## Task requirements:
According to the mailing list message about ideas for an email specification, which webmail is named as using an iframe to embed an HTML email?

W3C home > Mailing lists > Public > public-htmail@w3.org > July 2016

Re: Ideas for an Email Specification

From: Stefan Mies <stefan.mies@gmail.com>
Date: Sun, 10 Jul 2016 12:27:52 +0000
Message-ID: <CAOMFAkpRcrqDEUbeuAxWZuK55+_ATbhTKSQZLLyYUiU07miE4g@mail.gmail.com>
To: Joshua Cranmer <Pidgeot18@verizon.net>, public-htmail@w3.org
Very awesome!

I Think we have to talk about a subversion HTML 5 Email, CSS Email and
Embed Objects.

What do you think about to split the group to focus to the main pain points?






Joshua Cranmer <Pidgeot18@verizon.net> schrieb am Sa., 9. Juli 2016 um
02:01 Uhr:

> On 7/8/2016 7:16 AM, RĂ©mi (HTeuMeuLeu) wrote:
> > Hello everyone,
> >
> > I believe that creating an Email Specification with guidelines for
> > email client vendors could vastly help getting things standardized.
> > Given the recent rebirth of this mailing list, I'd like to share a few
> > random ideas I had in the past year of things that should be
> > standardized across email clients.
> >
> > # HTML
> > * How to embed an HTML email within a webmail or application. Some
> > webmails like Gmail, Yahoo or Outlook.com embed the HTML directly
> > within the webmail. Others like AOL use an iframe.
> > * Supported attributes. Given the immensity of JavaScript attributes
> > that can be written directly inline (like "onload", "onmouseover",
> > etc.), I believe the safest way to embed an HTML email within a
> > webmail is to have a white list of supported attributes. I believe
> > attributes like "id" and "class" should be supported. But for some
> > reason, a webmail like Gmail removes this (even though it keeps styles
> > targeting classes or ids).

## Study material:
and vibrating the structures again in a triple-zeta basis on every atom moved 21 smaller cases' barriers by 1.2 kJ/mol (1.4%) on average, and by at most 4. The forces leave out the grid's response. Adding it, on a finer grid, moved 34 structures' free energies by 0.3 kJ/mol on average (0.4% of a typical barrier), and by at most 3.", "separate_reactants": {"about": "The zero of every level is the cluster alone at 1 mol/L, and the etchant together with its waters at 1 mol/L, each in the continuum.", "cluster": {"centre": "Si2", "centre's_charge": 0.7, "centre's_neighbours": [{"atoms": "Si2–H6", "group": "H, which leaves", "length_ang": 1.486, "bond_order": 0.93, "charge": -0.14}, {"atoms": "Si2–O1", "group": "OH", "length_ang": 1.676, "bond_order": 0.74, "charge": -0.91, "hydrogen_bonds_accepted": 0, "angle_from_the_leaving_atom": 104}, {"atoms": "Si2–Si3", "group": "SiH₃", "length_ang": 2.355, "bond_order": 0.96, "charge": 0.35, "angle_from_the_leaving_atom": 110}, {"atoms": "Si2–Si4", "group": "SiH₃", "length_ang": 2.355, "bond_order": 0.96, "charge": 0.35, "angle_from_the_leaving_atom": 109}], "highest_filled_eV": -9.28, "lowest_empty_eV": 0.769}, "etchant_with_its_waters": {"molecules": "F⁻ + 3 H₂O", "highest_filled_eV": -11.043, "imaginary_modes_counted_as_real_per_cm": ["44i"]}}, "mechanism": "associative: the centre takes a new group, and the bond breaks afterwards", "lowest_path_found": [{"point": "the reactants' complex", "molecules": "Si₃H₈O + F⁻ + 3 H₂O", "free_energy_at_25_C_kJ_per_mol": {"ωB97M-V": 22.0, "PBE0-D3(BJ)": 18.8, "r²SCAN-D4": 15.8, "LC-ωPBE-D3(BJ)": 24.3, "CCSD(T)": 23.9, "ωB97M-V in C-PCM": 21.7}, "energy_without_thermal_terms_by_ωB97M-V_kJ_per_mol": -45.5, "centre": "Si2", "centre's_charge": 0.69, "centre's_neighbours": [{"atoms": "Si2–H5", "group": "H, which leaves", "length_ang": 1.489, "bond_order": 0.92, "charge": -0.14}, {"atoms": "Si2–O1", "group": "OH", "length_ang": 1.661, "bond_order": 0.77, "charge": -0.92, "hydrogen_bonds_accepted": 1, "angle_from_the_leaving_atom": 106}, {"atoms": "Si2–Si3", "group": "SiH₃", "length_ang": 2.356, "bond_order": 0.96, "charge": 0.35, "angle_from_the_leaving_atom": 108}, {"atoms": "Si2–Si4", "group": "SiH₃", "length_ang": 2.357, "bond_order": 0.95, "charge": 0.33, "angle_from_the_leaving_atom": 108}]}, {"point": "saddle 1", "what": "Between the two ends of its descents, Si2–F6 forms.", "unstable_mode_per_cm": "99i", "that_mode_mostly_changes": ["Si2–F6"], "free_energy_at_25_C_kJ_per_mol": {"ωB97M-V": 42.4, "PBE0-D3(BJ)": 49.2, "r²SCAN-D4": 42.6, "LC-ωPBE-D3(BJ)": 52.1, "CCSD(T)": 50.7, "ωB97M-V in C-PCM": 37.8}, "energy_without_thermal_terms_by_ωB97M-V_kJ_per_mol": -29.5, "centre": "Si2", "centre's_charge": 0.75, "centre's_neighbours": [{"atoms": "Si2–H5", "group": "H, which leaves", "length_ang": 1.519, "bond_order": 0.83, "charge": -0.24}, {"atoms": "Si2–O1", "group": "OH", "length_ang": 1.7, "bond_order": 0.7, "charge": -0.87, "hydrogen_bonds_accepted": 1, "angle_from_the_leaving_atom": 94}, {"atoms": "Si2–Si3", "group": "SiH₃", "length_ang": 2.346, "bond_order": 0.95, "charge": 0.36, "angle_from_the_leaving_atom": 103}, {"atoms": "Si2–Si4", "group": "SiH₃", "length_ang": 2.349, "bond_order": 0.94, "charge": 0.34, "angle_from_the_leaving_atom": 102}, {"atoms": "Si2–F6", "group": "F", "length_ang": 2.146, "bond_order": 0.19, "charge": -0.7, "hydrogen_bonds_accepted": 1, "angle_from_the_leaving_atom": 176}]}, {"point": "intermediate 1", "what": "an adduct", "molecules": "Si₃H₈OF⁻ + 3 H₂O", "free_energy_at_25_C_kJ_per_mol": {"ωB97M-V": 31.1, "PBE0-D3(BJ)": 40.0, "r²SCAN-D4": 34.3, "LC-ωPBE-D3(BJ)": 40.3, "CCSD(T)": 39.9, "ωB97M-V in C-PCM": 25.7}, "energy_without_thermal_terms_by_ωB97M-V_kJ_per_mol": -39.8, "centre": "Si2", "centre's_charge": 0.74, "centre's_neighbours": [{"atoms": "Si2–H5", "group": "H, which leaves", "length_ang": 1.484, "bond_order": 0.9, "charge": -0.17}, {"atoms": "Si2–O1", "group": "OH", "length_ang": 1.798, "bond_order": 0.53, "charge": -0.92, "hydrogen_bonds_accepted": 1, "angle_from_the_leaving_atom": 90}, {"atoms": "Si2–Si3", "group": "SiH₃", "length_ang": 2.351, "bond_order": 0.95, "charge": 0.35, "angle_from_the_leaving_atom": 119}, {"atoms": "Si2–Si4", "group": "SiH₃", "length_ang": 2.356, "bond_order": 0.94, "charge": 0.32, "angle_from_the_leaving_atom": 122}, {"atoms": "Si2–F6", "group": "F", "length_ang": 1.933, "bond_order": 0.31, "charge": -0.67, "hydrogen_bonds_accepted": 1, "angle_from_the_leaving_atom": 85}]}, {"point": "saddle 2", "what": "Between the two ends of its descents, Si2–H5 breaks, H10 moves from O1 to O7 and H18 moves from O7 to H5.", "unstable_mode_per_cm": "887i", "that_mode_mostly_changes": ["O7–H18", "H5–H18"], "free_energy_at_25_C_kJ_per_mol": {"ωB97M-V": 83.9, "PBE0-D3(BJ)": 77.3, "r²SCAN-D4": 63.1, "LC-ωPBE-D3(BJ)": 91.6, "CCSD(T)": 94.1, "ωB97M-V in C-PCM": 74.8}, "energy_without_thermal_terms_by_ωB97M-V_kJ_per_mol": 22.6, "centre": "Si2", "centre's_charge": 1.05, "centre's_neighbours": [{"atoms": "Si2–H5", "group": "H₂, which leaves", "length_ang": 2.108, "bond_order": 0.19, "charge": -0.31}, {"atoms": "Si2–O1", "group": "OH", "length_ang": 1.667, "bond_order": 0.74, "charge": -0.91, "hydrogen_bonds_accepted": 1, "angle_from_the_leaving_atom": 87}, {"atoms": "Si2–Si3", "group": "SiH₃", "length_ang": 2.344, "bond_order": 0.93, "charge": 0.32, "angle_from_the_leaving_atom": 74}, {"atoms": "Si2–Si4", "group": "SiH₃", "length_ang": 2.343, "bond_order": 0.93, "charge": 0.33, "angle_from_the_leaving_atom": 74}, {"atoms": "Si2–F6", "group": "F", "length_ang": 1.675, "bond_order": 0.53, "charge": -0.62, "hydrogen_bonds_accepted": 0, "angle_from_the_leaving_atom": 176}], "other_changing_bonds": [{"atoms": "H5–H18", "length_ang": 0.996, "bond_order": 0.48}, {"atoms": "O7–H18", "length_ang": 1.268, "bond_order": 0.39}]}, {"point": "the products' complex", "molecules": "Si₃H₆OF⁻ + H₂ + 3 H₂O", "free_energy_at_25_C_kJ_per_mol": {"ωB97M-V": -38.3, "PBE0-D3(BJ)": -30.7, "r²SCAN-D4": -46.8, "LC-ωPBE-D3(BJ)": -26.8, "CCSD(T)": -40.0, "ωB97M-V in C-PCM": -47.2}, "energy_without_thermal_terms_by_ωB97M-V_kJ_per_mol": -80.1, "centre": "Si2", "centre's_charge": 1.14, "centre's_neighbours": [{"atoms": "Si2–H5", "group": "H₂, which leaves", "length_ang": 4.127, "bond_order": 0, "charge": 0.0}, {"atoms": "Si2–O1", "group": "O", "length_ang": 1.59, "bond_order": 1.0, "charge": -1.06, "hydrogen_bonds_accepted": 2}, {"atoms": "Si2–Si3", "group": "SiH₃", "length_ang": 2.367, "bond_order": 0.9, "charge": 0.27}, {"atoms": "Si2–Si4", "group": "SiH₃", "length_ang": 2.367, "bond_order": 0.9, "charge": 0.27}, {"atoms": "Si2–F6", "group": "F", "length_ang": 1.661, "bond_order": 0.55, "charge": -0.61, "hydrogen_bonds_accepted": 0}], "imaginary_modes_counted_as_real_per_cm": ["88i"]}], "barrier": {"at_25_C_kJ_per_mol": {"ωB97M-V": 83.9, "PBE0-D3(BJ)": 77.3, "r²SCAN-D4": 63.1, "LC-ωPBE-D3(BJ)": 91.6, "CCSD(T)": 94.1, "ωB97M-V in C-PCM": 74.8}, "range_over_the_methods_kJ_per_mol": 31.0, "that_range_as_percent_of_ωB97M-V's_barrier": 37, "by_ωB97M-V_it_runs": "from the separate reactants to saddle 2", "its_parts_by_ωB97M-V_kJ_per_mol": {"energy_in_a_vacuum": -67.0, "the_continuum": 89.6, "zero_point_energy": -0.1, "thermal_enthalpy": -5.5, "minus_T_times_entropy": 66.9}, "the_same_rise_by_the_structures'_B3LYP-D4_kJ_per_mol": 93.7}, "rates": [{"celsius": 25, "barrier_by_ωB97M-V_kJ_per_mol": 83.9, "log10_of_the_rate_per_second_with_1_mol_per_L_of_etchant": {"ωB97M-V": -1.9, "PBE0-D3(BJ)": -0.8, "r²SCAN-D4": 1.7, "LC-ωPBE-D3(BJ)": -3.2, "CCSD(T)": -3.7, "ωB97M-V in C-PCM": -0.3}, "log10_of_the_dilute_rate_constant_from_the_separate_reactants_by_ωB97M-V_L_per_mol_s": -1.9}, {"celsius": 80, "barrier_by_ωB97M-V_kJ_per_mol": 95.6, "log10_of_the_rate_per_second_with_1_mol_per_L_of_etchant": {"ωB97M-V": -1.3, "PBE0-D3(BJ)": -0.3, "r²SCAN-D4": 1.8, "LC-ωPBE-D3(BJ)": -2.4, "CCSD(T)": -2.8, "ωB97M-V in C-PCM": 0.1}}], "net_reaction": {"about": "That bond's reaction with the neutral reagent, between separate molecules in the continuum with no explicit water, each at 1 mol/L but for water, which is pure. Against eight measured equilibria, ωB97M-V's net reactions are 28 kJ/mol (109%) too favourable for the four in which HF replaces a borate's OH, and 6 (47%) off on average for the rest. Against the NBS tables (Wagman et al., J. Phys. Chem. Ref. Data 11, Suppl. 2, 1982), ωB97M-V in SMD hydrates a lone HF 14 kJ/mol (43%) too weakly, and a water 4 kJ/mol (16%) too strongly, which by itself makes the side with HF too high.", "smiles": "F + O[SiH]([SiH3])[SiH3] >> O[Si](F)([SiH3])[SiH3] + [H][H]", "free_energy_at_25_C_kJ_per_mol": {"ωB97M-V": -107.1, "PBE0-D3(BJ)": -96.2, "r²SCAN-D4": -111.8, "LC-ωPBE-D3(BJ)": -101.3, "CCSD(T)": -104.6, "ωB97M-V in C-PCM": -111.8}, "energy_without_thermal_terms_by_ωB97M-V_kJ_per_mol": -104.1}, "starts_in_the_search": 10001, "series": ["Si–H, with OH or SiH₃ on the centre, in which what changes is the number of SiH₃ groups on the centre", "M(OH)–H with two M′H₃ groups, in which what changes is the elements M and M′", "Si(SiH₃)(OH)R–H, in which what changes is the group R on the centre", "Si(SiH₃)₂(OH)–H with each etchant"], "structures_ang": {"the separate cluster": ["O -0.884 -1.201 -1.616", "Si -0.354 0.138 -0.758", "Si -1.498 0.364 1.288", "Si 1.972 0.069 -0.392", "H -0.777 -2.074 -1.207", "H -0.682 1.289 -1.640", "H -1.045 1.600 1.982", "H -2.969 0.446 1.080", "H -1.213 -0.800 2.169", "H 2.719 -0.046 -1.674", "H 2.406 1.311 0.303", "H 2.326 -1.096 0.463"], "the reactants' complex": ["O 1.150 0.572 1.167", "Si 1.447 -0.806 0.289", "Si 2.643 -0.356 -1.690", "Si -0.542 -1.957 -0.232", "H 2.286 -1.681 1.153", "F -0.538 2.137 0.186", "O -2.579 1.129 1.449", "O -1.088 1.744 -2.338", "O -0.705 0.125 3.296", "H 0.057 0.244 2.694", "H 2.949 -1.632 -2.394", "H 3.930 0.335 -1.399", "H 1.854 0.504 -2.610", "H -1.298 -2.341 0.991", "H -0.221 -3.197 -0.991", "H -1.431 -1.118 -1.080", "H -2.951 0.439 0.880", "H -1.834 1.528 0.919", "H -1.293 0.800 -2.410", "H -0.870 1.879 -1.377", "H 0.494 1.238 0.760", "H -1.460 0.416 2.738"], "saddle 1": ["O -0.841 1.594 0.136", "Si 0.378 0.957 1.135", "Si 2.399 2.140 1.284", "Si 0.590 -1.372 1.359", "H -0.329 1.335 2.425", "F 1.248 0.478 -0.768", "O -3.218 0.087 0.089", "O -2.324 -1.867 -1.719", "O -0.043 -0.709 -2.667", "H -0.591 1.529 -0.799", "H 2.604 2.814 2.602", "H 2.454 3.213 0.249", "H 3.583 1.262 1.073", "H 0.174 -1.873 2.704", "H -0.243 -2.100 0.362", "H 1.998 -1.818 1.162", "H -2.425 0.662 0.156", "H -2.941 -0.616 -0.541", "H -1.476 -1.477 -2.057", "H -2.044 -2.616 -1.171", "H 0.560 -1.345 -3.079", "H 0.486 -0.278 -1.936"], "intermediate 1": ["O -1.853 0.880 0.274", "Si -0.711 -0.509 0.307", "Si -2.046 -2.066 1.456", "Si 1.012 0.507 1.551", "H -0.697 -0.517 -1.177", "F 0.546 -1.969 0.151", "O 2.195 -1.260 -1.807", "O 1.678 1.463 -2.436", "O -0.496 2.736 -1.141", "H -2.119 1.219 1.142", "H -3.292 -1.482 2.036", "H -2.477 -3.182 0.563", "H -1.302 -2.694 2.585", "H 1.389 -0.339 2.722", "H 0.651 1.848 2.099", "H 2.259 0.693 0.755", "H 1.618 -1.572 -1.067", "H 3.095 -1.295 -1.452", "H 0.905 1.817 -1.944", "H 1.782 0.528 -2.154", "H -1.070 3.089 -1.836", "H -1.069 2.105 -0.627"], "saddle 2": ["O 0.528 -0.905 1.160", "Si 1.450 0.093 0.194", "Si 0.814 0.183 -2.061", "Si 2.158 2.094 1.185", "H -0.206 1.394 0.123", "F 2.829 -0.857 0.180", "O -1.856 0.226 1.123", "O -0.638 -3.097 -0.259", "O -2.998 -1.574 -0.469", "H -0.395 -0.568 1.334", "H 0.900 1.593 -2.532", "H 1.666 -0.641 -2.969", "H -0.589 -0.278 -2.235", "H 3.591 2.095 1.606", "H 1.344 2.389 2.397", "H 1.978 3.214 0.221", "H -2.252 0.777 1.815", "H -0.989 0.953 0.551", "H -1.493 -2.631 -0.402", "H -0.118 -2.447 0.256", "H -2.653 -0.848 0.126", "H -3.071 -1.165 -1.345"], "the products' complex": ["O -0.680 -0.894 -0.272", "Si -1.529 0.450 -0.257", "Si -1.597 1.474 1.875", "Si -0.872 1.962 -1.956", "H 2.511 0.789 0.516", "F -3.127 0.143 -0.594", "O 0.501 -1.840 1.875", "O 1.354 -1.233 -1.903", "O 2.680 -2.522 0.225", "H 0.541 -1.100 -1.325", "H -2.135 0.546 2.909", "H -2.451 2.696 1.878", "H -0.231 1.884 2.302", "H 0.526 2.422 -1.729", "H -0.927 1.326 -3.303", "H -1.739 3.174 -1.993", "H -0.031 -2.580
==
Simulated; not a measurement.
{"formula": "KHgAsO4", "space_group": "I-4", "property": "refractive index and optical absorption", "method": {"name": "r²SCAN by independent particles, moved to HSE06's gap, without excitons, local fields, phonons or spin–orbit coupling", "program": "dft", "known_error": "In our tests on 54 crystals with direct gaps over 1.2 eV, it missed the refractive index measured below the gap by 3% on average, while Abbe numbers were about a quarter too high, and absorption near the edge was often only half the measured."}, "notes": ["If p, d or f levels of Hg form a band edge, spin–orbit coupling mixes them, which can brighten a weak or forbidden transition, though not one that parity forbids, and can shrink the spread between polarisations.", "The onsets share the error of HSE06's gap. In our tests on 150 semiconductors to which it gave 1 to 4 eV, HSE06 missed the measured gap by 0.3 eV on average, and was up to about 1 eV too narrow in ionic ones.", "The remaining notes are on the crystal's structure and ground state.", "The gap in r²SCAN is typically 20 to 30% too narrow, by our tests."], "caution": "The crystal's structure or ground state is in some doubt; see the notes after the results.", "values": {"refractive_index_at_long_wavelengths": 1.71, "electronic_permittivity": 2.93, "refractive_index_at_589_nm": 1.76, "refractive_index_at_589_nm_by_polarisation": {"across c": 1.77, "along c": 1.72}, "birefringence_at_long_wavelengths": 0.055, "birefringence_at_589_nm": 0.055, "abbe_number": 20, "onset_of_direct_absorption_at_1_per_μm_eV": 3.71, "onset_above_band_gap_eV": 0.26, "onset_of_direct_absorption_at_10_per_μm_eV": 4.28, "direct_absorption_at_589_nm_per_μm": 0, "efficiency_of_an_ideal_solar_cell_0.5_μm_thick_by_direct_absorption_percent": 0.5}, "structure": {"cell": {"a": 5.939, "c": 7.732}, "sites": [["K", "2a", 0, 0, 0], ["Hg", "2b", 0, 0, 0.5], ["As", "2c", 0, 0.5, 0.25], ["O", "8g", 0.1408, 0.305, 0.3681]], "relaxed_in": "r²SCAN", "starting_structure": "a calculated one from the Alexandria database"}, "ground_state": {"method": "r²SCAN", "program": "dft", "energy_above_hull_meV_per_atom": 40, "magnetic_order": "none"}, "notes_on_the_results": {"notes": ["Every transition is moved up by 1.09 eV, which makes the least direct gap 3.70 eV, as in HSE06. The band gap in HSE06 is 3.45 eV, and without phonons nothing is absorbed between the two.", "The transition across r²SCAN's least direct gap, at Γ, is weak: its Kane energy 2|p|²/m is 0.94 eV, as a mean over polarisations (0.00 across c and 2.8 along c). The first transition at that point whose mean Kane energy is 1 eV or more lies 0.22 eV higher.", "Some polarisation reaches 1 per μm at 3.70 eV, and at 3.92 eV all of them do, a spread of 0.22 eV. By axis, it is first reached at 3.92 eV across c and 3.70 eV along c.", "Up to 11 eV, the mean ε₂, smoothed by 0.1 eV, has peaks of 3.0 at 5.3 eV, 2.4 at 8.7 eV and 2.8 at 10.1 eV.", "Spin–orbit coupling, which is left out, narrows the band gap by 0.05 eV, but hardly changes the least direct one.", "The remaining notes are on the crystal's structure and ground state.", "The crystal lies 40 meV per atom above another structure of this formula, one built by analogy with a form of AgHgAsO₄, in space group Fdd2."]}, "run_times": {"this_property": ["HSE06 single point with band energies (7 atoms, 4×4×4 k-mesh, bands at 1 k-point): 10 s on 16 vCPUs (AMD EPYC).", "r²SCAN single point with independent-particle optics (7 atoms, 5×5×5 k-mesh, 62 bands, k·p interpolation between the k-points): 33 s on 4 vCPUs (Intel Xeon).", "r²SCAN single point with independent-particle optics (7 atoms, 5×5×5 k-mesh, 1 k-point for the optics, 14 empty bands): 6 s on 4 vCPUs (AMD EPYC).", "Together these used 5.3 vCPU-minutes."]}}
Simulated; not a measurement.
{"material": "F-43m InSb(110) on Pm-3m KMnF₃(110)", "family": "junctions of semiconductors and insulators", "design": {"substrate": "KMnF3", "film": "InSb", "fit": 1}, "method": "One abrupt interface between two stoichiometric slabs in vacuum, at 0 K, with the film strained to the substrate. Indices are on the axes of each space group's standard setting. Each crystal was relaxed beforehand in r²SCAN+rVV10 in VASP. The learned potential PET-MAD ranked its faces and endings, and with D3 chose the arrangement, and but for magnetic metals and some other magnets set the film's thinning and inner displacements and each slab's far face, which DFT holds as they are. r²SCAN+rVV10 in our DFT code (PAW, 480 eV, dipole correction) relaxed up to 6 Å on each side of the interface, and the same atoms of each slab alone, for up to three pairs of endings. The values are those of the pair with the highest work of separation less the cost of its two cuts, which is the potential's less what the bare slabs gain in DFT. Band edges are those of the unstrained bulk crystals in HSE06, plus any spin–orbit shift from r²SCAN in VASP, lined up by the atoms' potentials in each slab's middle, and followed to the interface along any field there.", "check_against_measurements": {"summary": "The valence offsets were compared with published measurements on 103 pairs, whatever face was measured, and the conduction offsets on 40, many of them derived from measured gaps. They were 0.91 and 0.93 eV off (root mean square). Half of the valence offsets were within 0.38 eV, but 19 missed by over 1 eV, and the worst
--
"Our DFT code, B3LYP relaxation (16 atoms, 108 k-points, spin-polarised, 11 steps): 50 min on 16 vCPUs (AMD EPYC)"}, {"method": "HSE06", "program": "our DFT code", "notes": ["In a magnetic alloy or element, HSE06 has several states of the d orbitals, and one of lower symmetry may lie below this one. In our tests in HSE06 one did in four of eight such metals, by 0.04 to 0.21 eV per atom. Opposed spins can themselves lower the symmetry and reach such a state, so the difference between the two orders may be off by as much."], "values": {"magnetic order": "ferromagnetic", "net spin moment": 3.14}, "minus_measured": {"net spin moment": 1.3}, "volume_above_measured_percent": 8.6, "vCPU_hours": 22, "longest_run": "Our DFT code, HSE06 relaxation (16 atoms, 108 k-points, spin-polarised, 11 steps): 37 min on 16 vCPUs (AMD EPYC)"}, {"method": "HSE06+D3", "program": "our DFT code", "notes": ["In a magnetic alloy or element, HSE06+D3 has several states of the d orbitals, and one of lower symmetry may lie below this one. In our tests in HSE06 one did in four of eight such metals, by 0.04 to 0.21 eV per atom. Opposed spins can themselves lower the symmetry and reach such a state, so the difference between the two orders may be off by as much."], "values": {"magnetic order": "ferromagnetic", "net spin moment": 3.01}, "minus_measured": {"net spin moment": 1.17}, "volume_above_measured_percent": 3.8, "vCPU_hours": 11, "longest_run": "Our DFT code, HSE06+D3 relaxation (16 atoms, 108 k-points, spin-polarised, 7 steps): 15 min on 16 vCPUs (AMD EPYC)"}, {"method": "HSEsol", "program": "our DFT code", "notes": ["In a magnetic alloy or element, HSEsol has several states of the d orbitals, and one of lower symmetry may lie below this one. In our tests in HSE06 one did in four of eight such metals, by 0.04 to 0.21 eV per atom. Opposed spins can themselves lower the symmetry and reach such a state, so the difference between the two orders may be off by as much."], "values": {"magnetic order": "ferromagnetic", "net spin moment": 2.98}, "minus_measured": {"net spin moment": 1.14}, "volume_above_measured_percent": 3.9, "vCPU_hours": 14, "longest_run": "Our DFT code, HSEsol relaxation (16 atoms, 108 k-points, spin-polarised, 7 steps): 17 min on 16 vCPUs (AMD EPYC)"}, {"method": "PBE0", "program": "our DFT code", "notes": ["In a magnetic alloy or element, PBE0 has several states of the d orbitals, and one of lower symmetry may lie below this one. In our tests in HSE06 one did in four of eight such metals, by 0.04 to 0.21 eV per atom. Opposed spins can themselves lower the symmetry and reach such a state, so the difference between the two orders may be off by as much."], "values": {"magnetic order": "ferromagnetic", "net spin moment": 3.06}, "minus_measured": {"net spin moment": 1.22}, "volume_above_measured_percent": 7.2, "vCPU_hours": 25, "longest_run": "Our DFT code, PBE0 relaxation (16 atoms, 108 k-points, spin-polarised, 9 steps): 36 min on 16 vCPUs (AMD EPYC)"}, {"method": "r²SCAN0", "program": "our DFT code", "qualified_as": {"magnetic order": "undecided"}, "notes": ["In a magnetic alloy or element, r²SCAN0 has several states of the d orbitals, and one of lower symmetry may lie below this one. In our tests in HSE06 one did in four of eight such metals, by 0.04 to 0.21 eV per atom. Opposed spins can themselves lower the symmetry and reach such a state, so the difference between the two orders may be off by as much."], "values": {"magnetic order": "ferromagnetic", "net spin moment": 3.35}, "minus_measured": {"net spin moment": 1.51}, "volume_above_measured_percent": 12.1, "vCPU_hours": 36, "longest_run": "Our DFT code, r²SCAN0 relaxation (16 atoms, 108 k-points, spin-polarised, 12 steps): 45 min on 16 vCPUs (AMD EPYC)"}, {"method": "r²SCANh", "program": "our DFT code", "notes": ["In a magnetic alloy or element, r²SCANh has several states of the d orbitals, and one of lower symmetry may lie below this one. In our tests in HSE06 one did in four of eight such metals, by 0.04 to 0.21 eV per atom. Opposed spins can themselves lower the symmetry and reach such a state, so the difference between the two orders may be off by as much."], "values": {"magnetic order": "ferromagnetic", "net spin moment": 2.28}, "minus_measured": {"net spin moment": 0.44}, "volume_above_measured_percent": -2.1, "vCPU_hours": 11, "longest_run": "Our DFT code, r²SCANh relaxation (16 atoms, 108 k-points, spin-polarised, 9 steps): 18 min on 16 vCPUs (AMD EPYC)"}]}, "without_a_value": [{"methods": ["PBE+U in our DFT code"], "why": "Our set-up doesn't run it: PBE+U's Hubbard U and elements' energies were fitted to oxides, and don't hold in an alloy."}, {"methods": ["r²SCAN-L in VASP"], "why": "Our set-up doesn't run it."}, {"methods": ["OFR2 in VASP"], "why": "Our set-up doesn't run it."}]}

## Written answer:
AOL is named as using an iframe.